[Selected excerpt]

Re: [CODE4LIB] protocol for obtaining holdings not on/from OCLC

Joe Hourcle Thu, 17 Jan 2008 05:48:05 -0800

On Thu, 17 Jan 2008, Jakob Voss wrote:

Hi Joe,


You wrote:

On Wed, 16 Jan 2008, Jakob Voss wrote:

Someone just has to define was 'holding' is and what information it must
carry, so we can define a simple holding interchange format that is not
as fuzzy and overblown as most of the library most other library
standards. As a sideline we implement another part of FRBR (a mapping
from frbr:manifestation to frbr:item)


I've been fighting with the issue of what do you return in response to a
query (in the context of federated search systems ... but for scientific
data, not bibliographic) for almost 4 years now.

Although I think FRBR helps to frame the problem, the real issue is that
there are many reasons why someone might ask the question, and without
knowing what they're trying to solve, we don't know what sort of a record
we should be returning.


A holding webservice is not meant to be asked by human beeing with fuzzy
information needs in mind. Instead it is just one service to tell you
where an already identifier manifestation can be found. If you still
don't know which exact manifestation (for instance you don't mind which
edition of a book), then the holding service needs to be queried for
each possible manifestation.


I agree -- and I'm only looking at the API side of things.  In building
the Virtual Solar Observatory <http://virtualsolar.org/>, we ran into the
problem that we didn't clearly define what constituted a 'record' in
response of a query.  And the scientists still can't agree, as it affects
what type of questions can be easily answered ... more granular allows
more specific questions, but less granular makes it easy for the scientist
to filter down the result set to determine their needs.

Those people writing user interfaces to make use of the API need to know
what granularity is being returned by the API, and if necessarily,
de-duplicate to make it less granular and more in line with what the user
expects.

So, for instance, to answer the following types of questions, we need
different granularity:

       What stories do you have that I might be interested in?
               (only need 'work')
       What stories do you have that I can understand?
               (language is significant -- need 'expression')
       What stories do you have that are accessible to me?
               (may need characteristics of the packaging, need
               'manifestation')
       What stories do you have that are currently available to me?
               (need attributes of specific physical items)

Technically, we may only need those levels for answering the question, and
then return details at a higher granularity (eg, as I said 'stories', work
may be sufficient)

We start needing the other levels of detail when a person is trying to
make decisions as they drill down in granlarity.

       I've identified that I'd like to read <Work>, what media and/or
       translation is it available in?
               (need a list of expressions, or possibly manifestations)
       I've identified that I'm interested in <expression>, what are my
       options for physical packaging?
               (need a list of manifestations)
       I've identified that I'm interested in <Manifestation>, where can
       I get it from?
               (need a list of items)

I've been trying to keep the terms rather generic, so they fix the use
cases that I'm dealing with, but as an example for say, someone looking to
get a specific movie:

       Do you have the movie w/ english subtitles or dubbed over
       so I can understand it?
       Is it available on VHS, so I can actually watch it?
       Where do I have to go to get it?

In my specific case, the questions are:
       Is the data in units that are meaningful to me?

[/Selected excerpt]

Problems to work on ->
• a. According to the holdings thread, why can the scientists still not agree on what constitutes a 'record' in the response to a query? Explain in one to three sentences.
• b. Decide whether each of these statements agrees with the holdings thread, answering yes or no and quoting the deciding words exactly: (i) A holding webservice is intended for people whose information needs are fuzzy. (ii) The question "What stories do you have that I can understand?" calls for the 'expression' level. (iii) The federated search systems mentioned in connection with "almost 4 years now" are for bibliographic data.

[Information shown]

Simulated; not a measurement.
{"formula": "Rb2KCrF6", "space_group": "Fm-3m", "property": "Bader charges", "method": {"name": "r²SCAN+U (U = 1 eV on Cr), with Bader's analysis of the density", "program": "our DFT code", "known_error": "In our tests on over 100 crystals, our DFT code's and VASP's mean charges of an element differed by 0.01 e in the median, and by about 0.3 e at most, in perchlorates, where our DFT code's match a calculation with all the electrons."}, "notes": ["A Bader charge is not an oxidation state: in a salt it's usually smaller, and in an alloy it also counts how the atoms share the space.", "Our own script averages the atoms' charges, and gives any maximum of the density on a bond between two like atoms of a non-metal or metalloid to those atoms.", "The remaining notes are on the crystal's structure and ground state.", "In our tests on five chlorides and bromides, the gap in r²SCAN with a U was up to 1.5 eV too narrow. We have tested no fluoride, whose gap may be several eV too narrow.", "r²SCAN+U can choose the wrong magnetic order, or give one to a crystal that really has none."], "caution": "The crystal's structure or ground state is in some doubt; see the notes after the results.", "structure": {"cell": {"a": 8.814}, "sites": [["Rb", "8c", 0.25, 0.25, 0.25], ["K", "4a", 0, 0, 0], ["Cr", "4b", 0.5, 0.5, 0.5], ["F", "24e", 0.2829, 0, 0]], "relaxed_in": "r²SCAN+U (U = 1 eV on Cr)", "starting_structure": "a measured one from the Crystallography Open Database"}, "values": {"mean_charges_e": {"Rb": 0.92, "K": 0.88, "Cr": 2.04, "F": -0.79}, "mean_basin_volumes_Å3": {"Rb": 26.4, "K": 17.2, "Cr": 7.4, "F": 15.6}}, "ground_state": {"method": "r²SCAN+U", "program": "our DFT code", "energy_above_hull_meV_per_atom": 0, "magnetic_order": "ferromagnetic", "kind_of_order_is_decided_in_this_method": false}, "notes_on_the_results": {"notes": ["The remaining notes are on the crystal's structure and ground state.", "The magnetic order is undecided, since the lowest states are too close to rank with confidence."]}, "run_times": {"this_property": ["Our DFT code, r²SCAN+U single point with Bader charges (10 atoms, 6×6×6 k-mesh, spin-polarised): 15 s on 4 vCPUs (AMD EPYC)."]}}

[/Information shown]

Answers per task ->
• a. The definition of a 'record' affects what type of questions can be easily answered. More granular records allow more specific questions, while less granular ones make it easy for the scientist to filter down the result set to determine their needs.

• b.
(i) No: "is not meant to be asked by human beeing with fuzzy information needs in mind".
(ii) Yes: "language is significant -- need 'expression'".
(iii) No: "for scientific data, not bibliographic".